**Your goal:**
Using the text on Clark v. Morris, answer these three questions.
1. From which court, including its division number, was the appeal taken?
2. According to the first syllabus point, the deed was absolute in form but intended as a mortgage to secure what?
3. Who is listed as counsel for the appellant, and of what city?

**Extracted text:**
Clark v. Morris

Decision Date08 February 1913
Docket Number17,946
Citation129 P. 1195,88 Kan. 752
PartiesCHARLES W. CLARK, Appellee, v. WALTER MORRIS, Appellant, and PHILIP SCHOTT, Appellee
CourtKansas Supreme Court

Decided January, 1913.

Appeal from Sedgwick district court, division No. 1.

Judgment affirmed.

SYLLABUS

SYLLABUS BY THE COURT.

1. ABSOLUTE DEED--A Mortgage--Sale to Bona Fide Purchaser--Measure of Damages. The owner of land executed a deed absolute in form, but intended it as a mortgage to secure the payment of a loan from the grantee and the grantee, in violation of the agreement, conveyed the land to a bona fide purchaser and thereby deprived himself of the power to reconvey it to the grantor upon the payment of the debt. The grantor had no notice of the sale or of the rights acquired by the bona fide purchaser in the land until some time after the sale was made, and later the grantor tendered full payment of the debt secured by the deed and requested a reconveyance of the land, but both tender and request were refused. In an action brought by the grantor to redeem the land, or for the damages he had sustained in case redemption could not be had, it is held that the measure of damages for which the grantee is liable was the value of the land at the time that the tender of payment and demand for reconveyance of the land were refused, less the amount of the debt secured by the deed, and not its value at the time that the sale was wrongfully made by the grantee.

2. EVIDENCE--Excluded--When Ruling on Same is Reviewable. A ruling excluding evidence is not open to review unless such evidence is produced on the motion for a new trial by affidavit, deposition or oral testimony.

H. C. Sluss, of Wichita, for the appellant.

Brubacher & Conly, of Wichita, for the appellee.

**Data provided:**
Calculated properties

formula  symmetry  case  functional  remark  result
SiC (silicon carbide)  P63mc, no. 186  substitutional Bi on the Si site at the (5,3) triple Shockley stacking fault on the (0001) plane, 4H polytype, Zhdanov stacking sequence running towards the silicon face, in the +1 charge state  r2SCAN (VASP)  not checked against measurements; uncertain by about 0.01 eV from the potential step across the fault  segregation energy (on the site nearest the fault plane, negative if bound, from the bulk's hexagonal site, from the side of the polar fault on which the guest's energy is lower) 0.209 eV; segregation energy (on the lowest site near the fault, negative if bound, from the bulk's hexagonal site, from the side of the polar fault on which the guest's energy is lower) 0.133 eV
Ru  P63/mmc  Pd on Ru's site at the top of the slip by 1/3[-12-10] on (10-10)  RPBE on r2SCAN geometries  not checked against measurements; the reference site may not be converged  E_seg at the site nearest the fault plane, negative for binding -0.330 eV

**Solved problem:**
1. The Sedgwick district court, division No. 1.
2. The payment of a loan from the grantee.
3. H. C. Sluss, of Wichita.